The targets of these conversations have been mainly physical plaques and statues—but the resolutions are far more varied. New digital tools let scholars, students, and community members create new, and newly inclusive, forms of memorialization. Hitching historical research to new digital technologies helps tell different, more inclusive, and more nuanced narratives about the past. Malleable digital technologies can be much more creative and responsive than stone statues, soldiers in bronze, or iron plaques. In season three of “Western Edition,” the podcast we host at the Huntington-USC Institute on California and the West, we highlight some of these innovative efforts across the West, including in San Antonio.

One of these is the digital history project Mapping the Movimiento. Created by professors at the University of Texas at San Antonio and its Special Collections Library, the project functions like a “bus tour of San Antonio civil rights locations,” history professor Omar Valerio Jiménez says. Anyone in San Antonio with a smartphone can use the interactive map.

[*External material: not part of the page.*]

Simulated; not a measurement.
{"formula": "Y2CrO6", "space_group": "I-42m", "property": "relaxed structure and formation energy", "method": {"name": "r²SCAN", "program": "dft", "known_error": "On oxides and halides in our tests, it missed measured formation enthalpies by 0.07 eV per atom and volumes by 1% on average. Its competing phases and elements may have used any of our builds. Put on one zero, their energies agreed within 0.13 meV per atom in nine of ten, but about one magnetic run in fifty ended in another state."}, "notes": ["A learned potential took the relaxation's first steps, and DFT finished it. No distortion of lower symmetry was looked for, except any that an order of spins or orbitals brings, so the crystal may be unstable against one.", "The hull is built from a list of measured and predicted phases of these elements, in the same method. Most of those were relaxed by a learned potential and then loosely by DFT, which in a few left the potential's cell as it was.", "In our tests the cohesive energies of 22 transition metals missed by 0.4 eV per atom on average, and a compound carries its elements' errors in proportion.", "A label such as O1 counts that element's sites, in the structure's order.", "In a chromate or an alkali metal's vanadate, the gap in r²SCAN can be too wide, as four were by 15 to 23% in our tests."], "structure": {"cell": {"a": 4.058, "c": 14.784}, "sites": [["Y", "4e", 0, 0, 0.3192], ["Cr", "2a", 0, 0, 0], ["O", "4d", 0, 0.5, 0.25], ["O", "8i", 0.2285, 0.2285, 0.0661]], "relaxed_in": "r²SCAN", "before_relaxation": {"source": "a calculated one, made by putting other elements into a structure from the Materials Project or the Crystallography Open Database and relaxing it with the learned potential PET-OMat", "space_group": "I-42m", "cell": {"a": 4.075, "c": 14.946}, "sites": [["Y", "4e", 0, 0, 0.319], ["Cr", "2a", 0, 0, 0], ["O", "4d", 0, 0.5, 0.25], ["O", "8i", 0.2293, 0.2293, 0.0666]]}}, "values": {"formation_energy_eV_per_atom": -2.999, "energy_above_hull_meV_per_atom": 8, "cohesive_energy_eV_per_atom": 6.2, "band_gap_eV": 2.62, "gap_is_direct": false, "least_direct_gap_eV": 2.87, "density_g_per_cm3": 4.45, "volume_Å3_per_atom": 13.52, "magnetic_order": "none", "dimensions_of_bonding": 3, "is_polar": false, "nearest_neighbours_Å": {"Cr–O": 1.64, "Y–O": 2.27}, "neighbours": {"Y": "6 O (4 at 2.27 and 2 at 2.30 Å) [YO₆ trigonal prism]", "Cr": "4 O at 1.64 Å [CrO₄ tetrahedron]", "O1": "4 Y at 2.27 Å", "O2": "1 Cr at 1.64 Å and 1 Y at 2.30 Å"}, "shortest_distances_of_other_pairs_Å": {"Y–Y": 3.52, "Y–Cr": 3.92}, "lowest_mixture_of_other_formulas": [{"formula": "Y2Cr3O12", "space_group": "Pba2", "share_of_atoms": 0.63, "formation_energy_eV_per_atom": -2.49, "structure_is_by_analogy": true}, {"formula": "Y2O3", "space_group": "Ia-3", "share_of_atoms": 0.37, "formation_energy_eV_per_atom": -3.871, "structure_is_from": "the Materials Project"}], "energy_above_that_mixture_meV_per_atom": 2}, "notes_on_the_results": {"notes": ["Through its 6 O, Y shares edges with 4 Y, and corners with 4 Y (Y–O–Y 127°) and 2 Cr. Through its 4 O, Cr shares corners with 4 Y.", "The formation energy is relative to hcp Y (ferromagnetic in r²SCAN, unlike the real metal; the moments lower that metal by about 40 meV per Y atom), antiferromagnetic bcc Cr and O₂ molecules.", "The crystal lies 8 meV per atom above another structure of this formula, one built by analogy with a form of La₂CrO₆, in space group C2/c. That structure has a formation energy of −3.007 eV per atom and 12.3 Å³ per atom, and is listed with 18 atoms in its primitive cell. On its own mesh of k-points, that structure's gap is 2.1 eV in r²SCAN.", "No moments survive from a start with parallel spins.", "The band gap is indirect, from the zone-boundary point k = (0.5, 0.5, 0) to Γ. The least direct gap lies at Γ. Here k is in the reciprocal axes of the conventional cell."]}, "run_times": {"relaxation_and_ground_state": ["r²SCAN single point, 2 runs (9 atoms): 6 s (72 k-points, spin-polarised) and 10 s (400 k-points) on 4 vCPUs.", "r²SCAN relaxation (9 atoms, 72 k-points, 5 steps): 9 s on 4 vCPUs (Intel Xeon 6975P-C).", "r²SCAN single point with band energies, 2 runs (9 atoms, 72 k-points): 5 s (bands at 10 k-points) and 6 s (bands at 54 k-points) on 4 vCPUs (AMD EPYC).", "Together these used 2.4 vCPU-minutes."]}}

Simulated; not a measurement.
{"formula": "Zn3Rh3O8", "space_group": "R-3m", "property": "orbital make-up of the electronic states", "method": {"name": "r²SCAN, with Löwdin's projections of the states", "program": "our DFT code", "known_error": "In our tests on 61 crystals, our DFT code and VASP agreed within 0.05 eV on a centre and 1 point on a share nine times in ten, but another choice of orbitals often changes a share by 10 to 60% of itself, and typically moves a centre by 0.1 eV, or by 0.3 for an early metal's d and 0.7 for a metal's p."}, "notes": ["Our DFT code projects the states on free atoms' orbitals, made orthogonal by Löwdin's method, and our own script averages over energy, so counts and shares are approximate.", "A shell's centre is the mean energy of the middle 80% of its filled states, over all its element's atoms, and its marks are the means around their 10% and 90% points. Its count includes its share of the bonds, so a formally empty shell has one too.", "What a shell has below the lowest energy that is counted, as in the 2s bands of N, O and F, is left out, so its count can be short.", "In our tests against measurement (in arXiv:1505.05245 and arXiv:2007.11150), r²SCAN put the d states of Zn and Cd 1.6 to 3.2 eV too high.", "Energies are from the Fermi level, and states are counted down to −12 eV, or −17 for Zn 3d. A shell may have gaps between its marks, so its centre is a mean and needn't be a level. Weight in a distant band can pull a mark far out, and the centre too.", "Densities of states are of both spins, and are converged to about 5%, except beside narrow peaks and in dips. Those at the Fermi level are averaged over about 0.1 eV, so beside a steep edge they take in its tail.", "The rest of the states lies in shells that aren't named, such as most elements' outer s, or in no orbital, as between the atoms. Most metals' empty p shells aren't projected on, so their neighbours' counts and shares take in part of that weight.", "The remaining notes are on the crystal's structure and ground state.", "Without a U, r²SCAN can turn an insulating oxide or halide with moments into a metal.", "r²SCAN can give a metal moments that are too large, or that the real one lacks, and can choose the wrong order."], "caution": "The crystal's structure or ground state is in some doubt; see the notes after the results.", "values": {"filled_shells": {"Zn 3d": {"electrons_per_atom": 9.9, "centre_eV": -5.53, "lower_mark_eV": -6.8, "upper_mark_eV": -3.5}, "Rh 4d": {"electrons_per_atom": 7.2, "centre_eV": -2.56, "lower_mark_eV": -6.6, "upper_mark_eV": -0.4}, "O 2p": {"electrons_per_atom": 5.0, "centre_eV": -4.43, "lower_mark_eV": -6.9, "upper_mark_eV": -1.2}}, "states_at_the_fermi_level_per_eV_per_atom": 0.2, "mean_states_per_eV_per_atom_in_ranges_from_the_fermi_level": {"−1.5 to 0 eV": 0.81, "−0.3 to 0 eV": 0.42, "0 to 0.3 eV": 0.24, "0 to 1.5 eV": 0.047}, "shares_at_the_fermi_level_percent": {"Rh 4d": 61, "O 2p": 34, "Zn 3d": 2, "the rest": 4}, "states_at_the_fermi_level_per_eV_per_atom_of_its_element": {"Zn 3d": 0.015, "Rh 4d": 0.56, "O 2p": 0.12}}, "structure": {"cell": {"a": 6.061, "c": 14.441}, "sites": [["Zn", "3a", 0, 0, 0], ["Zn", "6c", 0, 0, 0.3812], ["Rh", "9d", 0.5, 0, 0.5], ["O", "6c", 0, 0, 0.241], ["O", "18h", 0.1554, 0.8446, 0.0901]], "relaxed_in": "r²SCAN", "starting_structure": "a calculated one from the Alexandria database"}, "ground_state": {"method": "r²SCAN", "program": "our DFT code", "energy_above_hull_meV_per_atom": 9, "magnetic_order": "antiferromagnetic", "kind_of_order_is_decided_in_this_method": false}, "notes_on_the_results": {"notes": ["Within 1.5 eV of the Fermi level the density of states, per eV and atom and averaged over about 0.1 eV, is highest (1.60) at −0.55 eV. It stays above half of that from −0.88 to −0.28 eV. Unaveraged, it is under 0.002, as in a gap or a very light band, from about +0.22 to +1.52 eV.", "The remaining notes are on the crystal's structure and ground state.", "The magnetic order is undecided, since the lowest states are too close to rank with confidence."]}, "run_times": {"this_property": ["Our DFT code, r²SCAN single point with density of states (28 atoms, 7×7×7 k-mesh, 13×13×13 k-mesh for the density of states, spin-polarised): 2.9 min on 16 vCPUs (AMD EPYC)."]}}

Mapping the Movimiento’s 15 sites span the 20th century. They include Edgewood High School, an anchor for the city’s Mexican American West Side and focus of important judicial rulings about public school funding inequities, and the Esperanza Peace and Justice Center, founded in the late 1980s by Chicano and other activists working toward social justice in San Antonio and beyond.

The landscape of memory and commemoration and race is shifting in the U.S., thanks to historians, students, activists, and community members who are reimagining it in exciting and innovative ways.

Mario Cantú’s family restaurant is on the map, too. “Anybody who was anybody in the Chicano movement when they came to San Antonio met at Mario’s,” says historian Jerry Gonzalez. Known as “the first eating space in San Antonio to desegregate its food counter,” the restaurant served as a vital social hub for the city’s Mexican American community in the 1950s. Today, the restauarant building has been demolished and the land upon which it once stood is part of the downtown campus of the University of Texas at San Antonio. No physical plaque marks the space. Visitors to Mapping the Movimiento’s website can see artifacts and images from the restaurant’s heyday and learn how Cantú became a key figure in the city’s Chicano and civil rights activist communities.